Signed-off-by: Bobi Jam <bobijam@whamcloud.com>
Change-Id: I255b954195b3e64c3edd416c0cb209df0d9fc43a
Reviewed-by: Andreas Dilger <adilger@whamcloud.com>
Reviewed-by: Mike Pershin <mpershin@whamcloud.com>
Reviewed-by: Oleg Drokin <green@whamcloud.com>
Reviewed-on: https://review.whamcloud.com/34049
Tested-by: Jenkins
Tested-by: Maloo <maloo@whamcloud.com>
lustre/include/lustre/lustre_idl.h
lustre/include/lustre_dlm.h
lustre/ldlm/ldlm_lockd.c
lustre/lod/lod_qos.c
lustre/mdc/mdc_locks.c
lustre/mdt/mdt_handler.c
lustre/mdt/mdt_lvb.c
lustre/ofd/ofd_lvb.c
lustre/quota/qmt_lock.c
lustre/tests/replay-single.sh
lustre/tests/sanity-pfl.sh

index 7f789c5..ba3ea45 100644 (file)
@@ -1062,7 +1062,11 @@ struct lov_mds_md_v1 {            /* LOV EA mds/wire data (little-endian) */
        struct lov_ost_data_v1 lmm_objects[0]; /* per-stripe data */
 };
 
-#define MAX_MD_SIZE (sizeof(struct lov_mds_md) + 4 * sizeof(struct lov_ost_data))
+#define MAX_MD_SIZE_OLD (sizeof(struct lov_mds_md) +                   \
+                        4 * sizeof(struct lov_ost_data))
+#define MAX_MD_SIZE (sizeof(struct lov_comp_md_v1) +                   \
+                    4 * (sizeof(struct lov_comp_md_entry_v1) +         \
+                         MAX_MD_SIZE_OLD))

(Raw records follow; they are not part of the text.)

Crystal; Symmetry; System; Functional; Remark; Result
Au (gold); -; (111) surface slab, about 12 Å thick, with platinum in place of the outermost gold; DFT-PBEsol; -; electron work function 5.95 eV
WMo2S6; -; two-dimensional structure; PET-OMat-S (machine-learned potential); -; formation enthalpy -0.88 eV atom⁻¹
Zn6S3SeTe2; Pmm2; neutral S vacancy (site 1 of 3), 24-atom cell; DFT-PBEsol; -; "mean outward displacement of first-shell atoms from the defect site 0.027 Å; largest host-atom relaxation distance 0.766 Å"
TaWS2Se2; P3m1; P substituting for S (P_S) (next to 3 W), 1 out of 8; r²SCAN+D3(BJ); -; average DOS within approximately ±0.4 eV of the Fermi level 0.411 states/eV per atom
HfZrSiGeO8; I-4; -; DFT-r2SCAN; -; atomic volume 10.1 Å³ per atom
Al3InGa2P3As3; Cm; -; DFT-r2SCAN; -; calculated band gap 1.76 eV
Si3N4 (silicon nitride); -; (0001) surface slab, about 7 Å thick, with phosphorus in place of the outermost nitrogen; DFT-PBEsol; -; electron affinity χ 4.30 eV
Co7Al9; Pm-3m; neutral Co monovacancy (V_Co) (site 2 of 3), 32-atom host supercell; optB86b-vdW; -; "average DOS within approximately ±0.4 eV of the Fermi level 0.542 states/eV per atom; spin polarisation in the vicinity of the Fermi level 4.18 %; net spin magnetisation per cell 1.325 Bohr magnetons; largest single-site spin moment (m_max) 0.220 Bohr magnetons"
Co9Cu5; P3m1; Fe substituting for Co (Fe_Co) (site 9 of 9), x_Fe = 11.1%; DFT-PBE; -; "average DOS within approximately ±0.4 eV of the Fermi level 0.843 states/eV per atom; spin polarisation in the vicinity of the Fermi level -51.51 %; net spin magnetisation per cell 14.92 Bohr magnetons; largest single-site spin moment (m_max) 2.291 Bohr magnetons"
SnGeSe2; Pmc2_1; two-dimensional structure, 3 layers thick; DFT-PBE; doubtful; ionization energy 4.87 eV
Nowotny–Juza lithium zinc nitride; -; (110) surface plane, thickness t = 10.3 Å; PBE+D3(BJ); -; ionization energy 3.72 eV
Cs4HfZrBr12; R-3m; -; DFT-PBEsol; doubtful; directional harmonic mean hole mass ⟨1/mh*⟩⁻¹ 1.225 m_0
Rb2K2SeS4; Cmm2; -; MACE-MPA-0 (machine-learned potential); -; "highest Γ-point phonon frequency of the simulation cell 294.6 cm-1; enthalpy of mixing ΔH_mix from the P-43m end members Rb4SeS4 and K4SeS4 2.957 meV/atom"
NbMoN2; P-6m2; neutral H interstitial, 36-atom cell; DFT-PBEsol; -; average DOS within approximately ±0.4 eV of the Fermi level 0.425 states/eV per atom
MoSiC2; P3m1; (11-20) surface, 4.6 Å film; DFT (LDA); doubtful: it includes the strain energy of another functional's geometry; surface formation energy 2.26 J m⁻²
PtPdGeSi; P2_1/m; -; SevenNet-0 (machine-learned potential); -; compression modulus 127 GPa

When magnesium thioaluminate [I$\bar{4}$] is calculated with DFT-HSE06, the theoretical band-gap energy is 4.44 eV. Measurements on MgAl2S4 (Pnma) find a band gap of 4.14 eV (single crystal, 300 K, optical energy gap).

First-principles data

crystal; space group; system; functional; remark; result
GaAlNAs; Pmm2; uniaxial [100] strain of -0.75%; r²SCAN; -; "longest As bond length in the first coordination shell 2.378 Å; average transverse strain 0.250 %"
SD-Li₂PNO₂; -; under biaxial strain of +1% in the (010) plane; SevenNet-0 (machine-learned potential); -; "E(ε) − E(0) 1.082 meV/atom; mean biaxial stress (tension positive) 1.736 GPa"
Ga₄C; Pm3̄m; -; PBE; -; lowest ω_opt(Γ) (< 0 if imaginary) -150.9 cm^-1
ordered Ta₀.₅Nb₀.₅N; P6̄; -; revTPSS; doubtful: it includes the strain energy of another functional's geometry; ΔHf -1.14 eV per atom
Ti₅Nb₂NiSi₈; Pm; under biaxial strain of +1% in the (001) plane; PET-OMat-S (machine-learned potential); -; cell volume per atom 15.1 Å3/atom
Cd₂ZnSe₃; P3m1; -; Stillinger-Weber (force field); -; K0 58 GPa
Ga₂InHf₂N₅; R3̄m; -; SevenNet-l3i5 (machine-learned potential); -; ΔHf -0.67 eV per atom
Ga₃As₂N; Cc; lattice parameters set to Ga₃P₂N values; PBEsol; -; effective mass of electrons 0.08 m_e
YSc₂AlN₄; R3m; -; r²SCAN; -; "lowest ω_opt(Γ) (< 0 if imaginary) 122.4 cm^-1; average high-frequency dielectric constant 8.570; long-wavelength refractive index n∞ averaged over polarisation directions 2.927"
ScNiZn; Cmcm; -; AM05; -; electronic density of states near the Fermi level (within about 0.2 eV) 0.606 states/eV per atom
wurtzite ZnS; P6₃mc; under biaxial strain of +1% in the (0001) plane; PBE; -; "E(ε) − E(0) 1.523 meV/atom; mean biaxial stress (tension positive) 1.384 GPa"
PtCoAl₂; P4/mmm; -; SevenNet-0 (machine-learned potential); -; K0 169 GPa
ZrTiO4; Pmmn; -; LDA; -; effective mass of electrons 0.84 m_e
ZnSnO₃; R3c; uniaxial [0001] strain of +0.75%; PBE; doubtful; hole conductivity effective mass (directional harmonic mean) 2.264 m_e
Cu3Co2Ni; P-3m1; -; PBE; -; "electronic density of states near the Fermi level (within about 0.2 eV) 0.996 states/eV per atom; spin polarization around the Fermi energy -70.51 %; highest spin moment of any atom 1.507 μ_B"
TaTiN₂; P6̄; -; PBE; -; electronic density of states near the Fermi level (within about 0.4 eV) 0.362 states/eV per atom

 #define MIN_MD_SIZE (sizeof(struct lov_mds_md) + 1 * sizeof(struct lov_ost_data))
 
 /* This is the default MDT reply size allocated, should the striping be bigger,
index 2dcc2ae..7d84ff0 100644 (file)
@@ -297,7 +297,7 @@ struct ldlm_valblock_ops {
        /* Return size of lvb data appropriate RPC size can be reserved */
        int (*lvbo_size)(struct ldlm_lock *lock);
        /* Called to fill in lvb data to RPC buffer @buf */
-       int (*lvbo_fill)(struct ldlm_lock *lock, void *buf, int buflen);
+       int (*lvbo_fill)(struct ldlm_lock *lock, void *buf, int *buflen);
 };
 
 /**
@@ -1084,7 +1084,7 @@ static inline int ldlm_lvbo_size(struct ldlm_lock *lock)
        return 0;
 }
 
-static inline int ldlm_lvbo_fill(struct ldlm_lock *lock, void *buf, int len)

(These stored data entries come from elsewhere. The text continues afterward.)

First-principles data

tin(II) oxysulfate in P-421c / r2SCAN / ⟨q_Bader⟩(Sn): 1.49 e / ⟨q_Bader⟩(S): 4.06 e / ⟨q_Bader⟩(O): -1.41 e
C12H44N4O16P4 in P-1 / r2SCAN+rVV10 / ⟨q_Bader⟩(C): 0.25 e / ⟨q_Bader⟩(H): 0.23 e / ⟨q_Bader⟩(P): 3.85 e / ⟨q_Bader⟩(O): -1.49 e / ⟨q_Bader⟩(N): -1.10 e
(C3H5ON2)(NO3) in Cc / r2SCAN+rVV10 / ⟨q_Bader⟩(C): 0.64 e / ⟨q_Bader⟩(H): 0.36 e / ⟨q_Bader⟩(O): -0.61 e / ⟨q_Bader⟩(N): -0.42 e
Pt2BaGe in Pnma / r2SCAN / ⟨q_Bader⟩(Ba): 1.34 e / ⟨q_Bader⟩(Pt): -0.93 e / ⟨q_Bader⟩(Ge): 0.51 e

Computed values

At the DFT (PBEsol) level, Sc$_2$GaSi$_2$ (space group No. 127) shows a volume of 16.9 Å³ per atom.

According to r2SCAN meta-GGA, TiNbSnC (space group No. 187) has a resistivity at 300 K of 31.8 μΩ cm.

At the DFT (PBEsol) level, Zn₃SSeTe (space group Cm) (strained +3.38% in shear between [001] and [010]) shows a lowest optical phonon at the zone centre (negative if imaginary) of 59.46 cm⁻¹.

According to r2SCAN+D4, MgCd3SeTe3 (space group R3m) (+1.2% shear strain between [11-20] and [0001]) has an energy relative to the unstrained cell of 0.181 meV/atom and a shear stress of 0.148 GPa.

According to DFT (PBEsol), SrPbF4 (space group R-3m) has an elastic Debye temperature of 281.6 K.

According to SOGGA, YInSe3 (space group P21/m) (remark: doubtful: it includes the strain energy of another functional's geometry) has an energy of formation of -1.12 eV per atom.

According to DFT (PBEsol), Pt$_2$In$_2$Sn (space group No. 164) has a bulk modulus of 123 GPa.

According to r2SCAN meta-GGA, In$_2$Al$_2$NSb$_3$ (space group No. 115) has a lowest optical phonon at the zone centre (negative if imaginary) of 41.41 cm⁻¹.

At the AM05 level, YScAu2O6 (space group P2/m) shows a theoretical band gap of 0.28 eV.

According to HSE06 hybrid DFT, WOCl$_3$ (space group No. 63) (remark: doubtful: it includes the strain energy of another functional's geometry) has an energy of formation of -1.06 eV per atom. As measured, WOCl3 (phase not stated) has a formation enthalpy of -694.1 kJ/mol (single crystal).

At the HSE06 hybrid DFT level, NbOsRh$_2$ (space group No. 12) shows a density of states within about 0.4 eV of the Fermi level of 0.496 states/eV per atom.

At the DFT (PBEsol) level, Mg2GeO4 (space group Imma) (+1% uniaxial strain along [001]) shows a theoretical band gap of 2.97 eV. Measurements on Mg2GeO4 (spinel, Fd-3m) find an optical gap of 5.1 eV (film, spectroscopic ellipsometry).

According to HSE06 hybrid DFT, LaAl$_2$Si$_2$ (space group No. 164) has a lowest optical phonon at the zone centre (negative if imaginary) of 136.5 cm⁻¹.

According to HSE06 hybrid DFT, PdNiIn$_3$ (space group No. 156) has a density of states within about 0.2 eV of the Fermi level of 0.250 states/eV per atom.

At the HSE06 hybrid DFT level, MgGeP2 (space group P-4m2) (-1.5% uniaxial strain along [100]) shows a theoretical band gap of 0.94 eV. Experiment gives unstrained MgGeP2 (sphalerite, F-43m) a band gap of 2.0 eV.

According to r2SCAN meta-GGA, VIn2F4 (space group I4/mmm) has a density of states within about 0.2 eV of the Fermi level of 0.548 states/eV per atom, a spin polarisation near the Fermi level of 58.33 %, an elastic constant C11 of 1.13 GPa, an elastic constant C12 of -29.81 GPa, an elastic constant C13 of 23.39 GPa and an elastic constant C33 of 63.95 GPa.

+static inline int ldlm_lvbo_fill(struct ldlm_lock *lock, void *buf, int *len)
 {
        struct ldlm_namespace *ns = ldlm_lock_to_ns(lock);
        int rc;
index 587122e..260b9a0 100644 (file)
@@ -1012,7 +1012,7 @@ int ldlm_server_completion_ast(struct ldlm_lock *lock, __u64 flags, void *data)
        if (lvb_len > 0) {
                void *lvb = req_capsule_client_get(&req->rq_pill, &RMF_DLM_LVB);
 
-               lvb_len = ldlm_lvbo_fill(lock, lvb, lvb_len);
+               lvb_len = ldlm_lvbo_fill(lock, lvb, &lvb_len);
                if (lvb_len < 0) {
                        /* We still need to send the RPC to wake up the blocked
                         * enqueue thread on the client.

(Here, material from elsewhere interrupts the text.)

Calculated properties

Rb6HCl2F3 (C2/m) | r2SCAN+rVV10 | rubidium 4p occupation number per atom: 6.0 | band center ε_4p − E_VBM of occupied Rb states: -10.27 eV | hydrogen 1s occupation number per atom: 1.6 | band center ε_1s − E_VBM of occupied H states: -0.16 eV | chlorine 3p occupation number per atom: 5.8 | band center ε_3p − E_VBM of occupied Cl states: -2.44 eV
Y2Co3Ni (R-3m) | r2SCAN | fractional change in magnetic moment per fractional change in volume: 1.17 | hydrostatic bulk modulus: 110 GPa
RbHg2 (Imma) | r2SCAN | hyperbolic window width: 0.02 eV | average interband ε₂ between 800 and 2500 nm: 10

@@ -1460,43 +1460,59 @@ existing_lock:
                LDLM_DEBUG(lock, "server-side enqueue handler, sending reply"
                           "(err=%d, rc=%d)", err, rc);
 
-               if (rc == 0) {
-                       if (req_capsule_has_field(&req->rq_pill, &RMF_DLM_LVB,
-                                                 RCL_SERVER) &&
-                           ldlm_lvbo_size(lock) > 0) {
-                               void *buf;
-                               int buflen;
-
-                               buf = req_capsule_server_get(&req->rq_pill,
-                                                            &RMF_DLM_LVB);
-                               LASSERTF(buf != NULL, "req %p, lock %p\n",
-                                        req, lock);
-                               buflen = req_capsule_get_size(&req->rq_pill,
-                                               &RMF_DLM_LVB, RCL_SERVER);
-                               /* non-replayed lock, delayed lvb init may
-                                * need to be occur now */
-                               if ((buflen > 0) && !(flags & LDLM_FL_REPLAY)) {
-                                       buflen = ldlm_lvbo_fill(lock, buf,
-                                                               buflen);
-                                       if (buflen >= 0)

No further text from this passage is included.